The effects of trauma rears its ugly head in ripple effects. Every aspect of a person’s life gets hit, warped, and dented. Complex-PTSD takes years to acquire and it takes years to learn how to cope.
Choosing to live is a process and it looks different for each person. The path to living might be easy for some. They have been spared the anguish of grief and loss and betrayal. Their path is sunshine and rainbows with an occasional storm.
Others may find their path blocked from time to time. Life has a way of doing that to people. Throwing huge boulders and crevasses along the way. Not to mention massive hailstones and tidal waves that send a person scurrying to safety.
It can be very hard to leave that safe spot. Some never do leave. This can result in repetitive behavior patterns that aren’t necessarily healthy, but the safe spot is what they know, so they stay.
Those who choose to leave that safe spot may have a tough journey ahead. Their path might be damaged. There might be several dead ends along the way. The important part is that the person keeps looking for the path that will keep them moving forward in life.
Along the way, a person might encounter moments where they feel stuck or moments where they feel they have lost traction. Some might even feel trapped in their circumstances. Panic might arise. Anger and frustration as well. Acknowledge these feelings. Sit with these feelings without judgement. This is not an easy task. It takes practice and guidance from a trained professional. There is no shame in asking for help.
Find a healthy way to center yourself and try again by taking one step at a time and dealing with one thing at a time. Keep moving forward.

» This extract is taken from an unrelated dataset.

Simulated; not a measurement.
{"formula": "Ca2Ni4Ga3Si", "space_group": "P-4m2", "property": "electric field gradients and quadrupole couplings", "method": {"name": "r²SCAN", "program": "our DFT code", "known_error": "In our tests on 74 crystals, none a known magnet or with a U, 83 quadrupole couplings lay typically 10% from the measured ones, but small ones can be far off, and in four salts with nearly degenerate d orbitals Fe's Mössbauer splittings were mostly 1.6 to 3 times too large."}, "notes": ["The gradients are for atoms at rest. Vzz is the tensor's principal value of largest size. A coupling is the size of eQVzz/h, for the isotope's tabulated quadrupole moment Q (Stone, IAEA, INDC(NDS)-0833, 2021). A site's number counts its element's sites in the structure's order.", "The gradients are those of the magnetic state, whose order, uneven filling of the orbitals or slight distortion can give a site a gradient or an asymmetry that the structure's symmetry forbids. Where it makes a site's atoms differ, the largest is given. An NQR line leaves out the hyperfine field of that order, which would split it."], "caution": "Some of these results are doubtful; see the notes after them.", "structure": {"cell": {"a": 4.065, "c": 9.709}, "sites": [["Ca", "2g", 0, 0.5, 0.2508], ["Ni", "1a", 0, 0, 0], ["Ni", "1b", 0.5, 0.5, 0], ["Ni", "2g", 0, 0.5, 0.6231], ["Ga", "1c", 0.5, 0.5, 0.5], ["Ga", "2g", 0, 0.5, 0.8721], ["Si", "1d", 0, 0, 0.5]], "relaxed_in": "r²SCAN", "starting_structure": "a guess, made by putting other elements into a known structure and scaling its cell"}, "values": {"sites": {"Ca": {"Vzz_1e21_V_per_m2": 0.65, "asymmetry": 0.27, "isotope": "43Ca", "quadrupole_coupling_size_MHz": 0.642, "highest_NQR_line_MHz": 0.137}, "Ni1": {"Vzz_1e21_V_per_m2": -0.76, "asymmetry": 0.0, "isotope": "61Ni", "quadrupole_coupling_size_MHz": 2.97, "highest_NQR_line_MHz": 1.48}, "Ni2": {"Vzz_1e21_V_per_m2": -0.62, "asymmetry": 0.0, "isotope": "61Ni", "quadrupole_coupling_size_MHz": 2.43, "highest_NQR_line_MHz": 1.21}, "Ni3": {"Vzz_1e21_V_per_m2": 1.53, "asymmetry": 0.41, "isotope": "61Ni", "quadrupole_coupling_size_MHz": 5.98, "highest_NQR_line_MHz": 3.07}, "Ga1": {"Vzz_1e21_V_per_m2": -2.03, "asymmetry": 0.0, "Vzz_axis": "along c", "isotope": "69Ga", "quadrupole_coupling_size_MHz": 8.39, "highest_NQR_line_MHz": 4.19}, "Ga2": {"Vzz_1e21_V_per_m2": -2.07, "asymmetry": 0.13, "Vzz_axis": "along c (towards a neighbouring Ni)", "isotope": "69Ga", "quadrupole_coupling_size_MHz": 8.55, "highest_NQR_line_MHz": 4.29}, "Si": {"Vzz_1e21_V_per_m2": -2.24, "asymmetry": 0.0}}}, "ground_state": {"method": "r²SCAN", "program": "our DFT code", "energy_above_hull_meV_per_atom": 69, "magnetic_order": "ferromagnetic", "kind_of_order_is_decided_in_this_method": false}, "notes_on_the_results": {"notes": ["By Löwdin's projections, Ga1's p orbital along the axis of Vzz holds 0.89 electrons, and the two across it 0.76 each on average; Ga2's p orbital along the axis of Vzz holds 0.89 electrons, and the two across it 0.85 each on average. These counts move charge from anions to cations, so they compare only between sites with like neighbours, and to about 0.03 electron. In our tests an imbalance of under 0.2 electron followed the gradient poorly.", "The gradient at Ni1, Ni2 and Ni3 is less sure than the known error says. In our repeats of gradients over 0.3 × 10²¹ V/m² that passed our other checks, our DFT code's and VASP's sizes differed by over a quarter at 17 of 48 sites of Ni and 12 of 44 of Ir, against 4% of all others.", "At Ca, Ni1, Ni2, Ni3 and Si, a coarser mesh of k-points may change the gradient by up to a quarter, or by 0.04 × 10²¹ V/m² where it is small.", "The remaining notes are on the crystal's structure and ground state.", "The magnetic order is undecided, since the lowest states are too close to rank with confidence. DFT often gives a metal weak moments that the real one lacks, so this one's may not be real."]}, "run_times": {"this_property": ["Our DFT code, r²SCAN single point with electric field gradients, 2 runs (10 atoms, spin-polarised): 96 s (2,352 k-points) and 1.7 min (1,152 k-points) on 16 vCPUs (AMD EPYC).", "Our DFT code, r²SCAN single point (10 atoms, 576 k-points, spin-polarised): 65 s on 16 vCPUs (AMD EPYC).", "Together these used 70 vCPU-minutes."]}}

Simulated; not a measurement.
{"fragment": "Al(C2H5)Cp", "formula": "AlC7H10", "abbreviations": {"Cp": "cyclopentadienyl, C5H5"}, "face": "IrAl(110)", "about": "Part of a network of reactions for the thermal atomic layer deposition of IrAl on itself. The slab was cut from the crystal at rev-vdW-DF2's lattice (a = 3.006 Å), and is 6.5 Å thick, with its lowest 50% of atoms held and Al and Ir outermost. In rev-vdW-DF2 it had the lowest surface energy, by only 1 to 3%, of 8 endings of 5 low-index faces that aren't polar, each in its smallest cell, at chemical potentials midway between those of the film's equilibria with its two neighbouring solids. In rev-vdW-DF2's tests of this slab with Cl, CO and an adatom, a finer k-mesh than the energies' moved an energy of adsorption by up to 0.04 eV (2.2%), a wider cell (where the site was the same) by 0.02 eV (1.0%), and more held layers by 0.08 eV (4.1%), where the percentages are of those energies' mean size.", "method": "Plane-wave PAW DFT. rev-vdW-DF2 made the structures and vibrations, from starts that learned potentials proposed, and r²SCAN+rVV10, optB88-vdW and RPBE are single points on those structures. optB88-vdW is close kin to rev-vdW-DF2, so their agreement shows little, and RPBE has no dispersion, so it binds large fragments too weakly. A star marks what is adsorbed. Each fragment is alone in its cell on a clean face, where a film that grows is crowded and rough. Energies are electronic, with no zero-point energy unless they say so. The slab is Al32Ir32, with its lowest 32 atoms held, in a cell of 1.02 nm² by 25 Å, with a dipole correction. Its k-mesh is 2×2 shifted for structures and 3×3 for energies, which are extrapolated from a Gaussian smearing of 0.2 eV. Each energy had a search for lower electronic states. rev-vdW-DF2's also tested for a magnet, and the other methods have spin only where it found one. Free molecules and solids were relaxed in rev-vdW-DF2 too, in cells and meshes of their own, and each method has one cutoff for them and the slab. Atoms count as bonded within 1.22 times the sum of their covalent radii plus 0.1 Å, and hollows of different stacking aren't told apart.", "search": "The learned potential PET-MAD relaxed 112 starts, which were made by docking it at random sites. It then tried 96 changes to the lowest. Another learned potential relaxed 144 more starts. DFT relaxed 2 of the proposed structures.", "known_errors": ["Against 9 binding energies of H, O and small molecules on Ru, Rh and Ir, derived from measurements, the mean absolute error was 0.33 eV (29% of the mean size) in rev-vdW-DF2, 0.49 (43%) in r²SCAN+rVV10, 0.33 (29%) in optB88-vdW and 0.29 (25%) in RPBE. In rev-vdW-DF2, all of them were too strong. RPBE's error is mostly that of NH₃ and two alkanes, which it binds too weakly or not at all. In rev-vdW-DF2, 7 differences between them of over 0.2 eV (0.61 on average) were 25% off, and 100% had the right sign. So rev-vdW-DF2 missed our pass mark (0.2 eV and 25%, with differences under 50% off and 85% right in sign). Trends between faces are barely tested. No measured case had a halogen, a precursor or a large ligand, or was on Mo or a compound.", "In all 26 whole reactions that were checked against tabulated enthalpies (of metal halides, carbonyls and RuO₄), all four methods put the way from the gaseous precursor to the film too far uphill, by a mean 1.6 to 1.9 eV a molecule (47% to 57% of the mean size). Their spread doesn't show this error, and how it's shared among the steps is unknown.", "A random 75 early fragments were searched again, about three times as hard and from another seed. In rev-vdW-DF2 that found a state over 0.1 eV lower (3% of a mean formation energy) in 6 of them, by at most 0.8 eV. The larger ones among them had had about 50 to 65 starts on PET-MAD, where later ones have 112."], "first_starts_that_became_something_else_on_PET-MAD": {"Al(Cp)* + C2H5*": 2, "Al(cyclo[CCHCHCHCH])(C2H5)* + H*": 2}, "formation_energy_eV": {"reaction": "Al(solid) + 7 CH4(g) → Al(C2H5)(Cp)* + 9 H2(g)", "rev-vdW-DF2": 3.98, "r²SCAN+rVV10": 4.38, "optB88-vdW": 4.07, "RPBE": 6.38, "range": "2.40 eV, 51% of their mean size (0.40 eV without RPBE)", "signs": "agree"}, "in_rev-vdW-DF2": {"bonded": "Al to 2 Al and 2 Ir; C to 1 Ir (×4); C to 1 Al", "bonds_to_the_slab_Å": {"Al1–Ir(s)": [2.54, 2.55], "Al1–Al(s)": [2.57, 3.12], "C9–Ir(s)": [2.22], "C11–Ir(s)": [2.22], "C13–Ir(s)": [2.22], "C15–Al(s)": [2.27], "C17–Ir(s)": [2.22]}, "own_bonds_Å": {"Al1–C2": 1.98, "C2–C5": 1.53, "C9–C11": 1.5, "C11–C13": 1.45, "Al1–C15": 2.22, "C13–C15": 1.52, "C9–C17": 1.45, "C15–C17": 1.52}, "bader_charge_e": 0.29, "bader_charges_e": {"Al1": 2.07, "C2": -0.65, "C5": 0.03, "C9": -0.15, "C11": -0.15, "C13": -0.13, "C15": -0.69, "C17": -0.13}, "work_function_eV": {"clean": 5.22, "with_it": 4.33}, "d_band_centre_of_the_bonded_atoms_when_clean_eV": -1.69, "largest_move_of_a_slab_atom_Å": 0.17, "wavenumbers_cm-1": "19 83 86 139 148 165 204 223 239 242 297 314 387 396 544 576 584 612 738 749 853 858 861 892 913 921 928 958 963 990 995 1029 1033 1151 1161 1212 1214 1253 1298 1324 1359 1388 1440 1452 2870 2894 2911 2931 2967 2973 3049 3053 3061 3069", "poses_and_their_eV_above_it_on_the_structures_mesh": [["Al to 2 Al and 2 Ir; C to 1 Ir (×4); C to 1 Al", 0.0], ["Al to 2 Al and 2 Ir; C to 1 Ir (×4); C to 1 Al", 0.02]], "structure_Å": "Al1 0.00 0.00 1.81; C2 -0.66 0.45 3.62; H3 0.16 0.97 4.15; H4 -0.81 -0.51 4.16; C5 -1.94 1.29 3.66; H6 -2.78 0.78 3.16; H7 -2.26 1.51 4.69; H8 -1.81 2.25 3.14; C9 4.10 -1.98 1.92; H10 5.08 -2.00 2.41; C11 3.23 -3.20 1.92; H12 3.58 -4.12 2.41; C13 1.85 -2.77 1.95; H14 1.09 -3.39 2.43; C15 1.79 -1.26 2.15; H16 1.51 -1.06 3.21; C17 3.23 -0.82 1.95; H18 3.57 0.11 2.43; Al(s) 1.43 -1.01 -0.08; Al(s) -2.05 1.45 -0.04; Ir(s) 0.57 1.47 -0.20; Ir(s) -1.19 -1.02 -0.20; Ir(s) 4.03 -1.05 -0.10; Ir(s) 2.34 -3.45 -0.10"}, "run_times": ["a search for a fragment's poses with the learned potential PET-MAD (82 atoms): 877 s on 16 vCPUs (Intel Xeon).", "relaxations with a learned potential, and not DFT (82 atoms): 30 s on one shared H100.", "rev-vdW-DF2 relaxation of a slab, 3 runs (64 to 82 atoms): 18 to 146 s each on 16 vCPUs (AMD EPYC, Intel Xeon).", "rev-vdW-DF2 single point on a slab, with a search for lower electronic states, 3 runs (64 to 82 atoms): 13 to 183 s each on 16 vCPUs (AMD EPYC).", "r²SCAN+rVV10 single point on a slab, with a search for lower electronic states, 2 runs (64 to 82 atoms): 79 to 122 s each on 16 vCPUs (AMD EPYC).", "optB88-vdW single point on a slab, with a search for lower electronic states, 2 runs (64 to 82 atoms): 30 to 49 s each on 16 vCPUs (AMD EPYC).", "RPBE single point on a slab, with a search for lower electronic states, 2 runs (64 to 82 atoms): 19 to 50 s each on 16 vCPUs (AMD EPYC).", "rev-vdW-DF2 force constants of an adsorbate by finite differences in the DFT code, 3 runs (82 atoms): 317 to 426 s each on 16 vCPUs (AMD EPYC)."]}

If you bury emotions, avoid dealing with the hard stuff, it becomes a weight that you carry with you. This weight can fester and begin to rot you from the inside out. This can cause resentment to build and anger to grow. Hatred thrives under these conditions.
I have hated in the past and it scared me. The hatred stemmed from a deep emotional injury a person caused. The power behind feeling hatred towards someone is an illusion. If left uncheck, that hatred will eventually destroy you and your loved ones.
I did not want to hate the person who caused so much pain for my children and myself. That hatred was only draining me of life energy. There was nothing good to come out of it, so I fought it. I learned to direct that hatred in a different direction. I wrote and wrote some more. As I processed the hatred, it turned to grief and fear and pain.
It has taken me years to realize that I had been only surviving my life, not living it. I wanted to live my life, but I didn’t know how. My adaptive skills were developed to survive, not live. That meant I had to unlearn old ways first before I could learn how to actually live my life. I am getting closer. I can feel it!
My counselor tells me to listen to my gut. What are my thoughts before my brain jumps in and second guesses me? What are my instincts telling me?
My gut is telling me that it is time for the next chapter in my life. I have written before about holding on, that I have to keep trying, that some day I will get there. Well, I feel time has come. I feel ready to take that next big step. I choose to live my life and I am ready to fly!!